Instructions for the task: When a line in the entries contains the word "potential", copy that line in full.

Collected data entries:
• • • •

Simulation summary

CSi2N4 (P21/m), +2% [010] uniaxial strain
functional: MACE-MPA-0 (machine-learned potential)
minimum optical phonon frequency ω_min at the Γ point (imaginary modes negative): -403.1 cm-1

ordered CdS0.25Se0.25Te0.5 (Pm), pressurized to 1 GPa
functional: PBEsol
minimum optical phonon frequency ω_min at the Γ point (imaginary modes negative): 20.59 cm-1

SC16 copper(I) bromide, pressurized to 4 GPa
functional: PBE
minimum optical phonon frequency ω_min at the Γ point (imaginary modes negative): 50.01 cm-1

Nb4CN3 (Cmmm)
functional: PBE
minimum optical phonon frequency ω_min at the Γ point (imaginary modes negative): 96.30 cm-1

gallium phosphide (R-3m), (11-20)-plane biaxial strain: +1%
functional: PBEsol
minimum optical phonon frequency ω_min at the Γ point (imaginary modes negative): 71.26 cm-1

ordered Sn0.5Ge0.5Se0.5Te0.5 (Pmm2)
functional: PBE
minimum optical phonon frequency ω_min at the Γ point (imaginary modes negative): 31.57 cm-1

TaIrCo2 (P4/mmm)
functional: revPBE
minimum optical phonon frequency ω_min at the Γ point (imaginary modes negative): 120.0 cm-1

ordered MgSn0.5Ge0.5O3 (R3), pressurized to 2 GPa
functional: SevenNet-0 (machine-learned potential)
minimum optical phonon frequency ω_min at the Γ point (imaginary modes negative): 160.9 cm-1

cubic boron nitride, +2% biaxial strain in (001), no Poisson relaxation
functional: PBE
minimum optical phonon frequency ω_min at the Γ point (imaginary modes negative): 973.8 cm-1
ε∞ (isotropic average): 4.661
isotropically averaged refractive index n(λ → ∞): 2.159
ne − no: -0.021
experiment: unstrained BN (cubic, F-43m): electronic permittivity = 4.5 (300 K); unstrained BN (hexagonal layered (hBN), P63/mmc): size of the birefringence = 0.9 (single crystal, at 250 nm, optically negative, imaging spectroscopic ellipsometry); unstrained BN (zincblende, F-43m): refractive index = 2.1 (300 K)

BaPd2Sb2 (P4/mmm)
functional: PBEsol
minimum optical phonon frequency ω_min at the Γ point (imaginary modes negative): 49.41 cm-1

SbInSe2Te, two-dimensional crystal
functional: PBEsol
minimum optical phonon frequency ω_min at the Γ point (imaginary modes negative): 26.32 cm-1

VFe2Al (Fm-3m), -2% biaxial strain in the (110) plane
functional: PBE
minimum optical phonon frequency ω_min at the Γ point (imaginary modes negative): 239.4 cm-1

CdCl2 (R-3m), +1.5% shear strain between [0001] and [1-100]
functional: PBE+D3(BJ)
minimum optical phonon frequency ω_min at the Γ point (imaginary modes negative): 125.5 cm-1

Ta2RuNiSi2 (R-3m)
functional: PET-OMat-S (machine-learned potential)
minimum optical phonon frequency ω_min at the Γ point (imaginary modes negative): 117.1 cm-1

SnCdS2 (P4/mmm), +2% [100] uniaxial strain
functional: r²SCAN
minimum optical phonon frequency ω_min at the Γ point (imaginary modes negative): 23.13 cm-1

In7As3Sb4 (Cm)
functional: PET-OMAD-S (machine-learned potential)
minimum optical phonon frequency ω_min at the Γ point (imaginary modes negative): 33.94 cm-1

• • • •

Written reply:
functional: MACE-MPA-0 (machine-learned potential)
functional: SevenNet-0 (machine-learned potential)
functional: PET-OMat-S (machine-learned potential)
functional: PET-OMAD-S (machine-learned potential)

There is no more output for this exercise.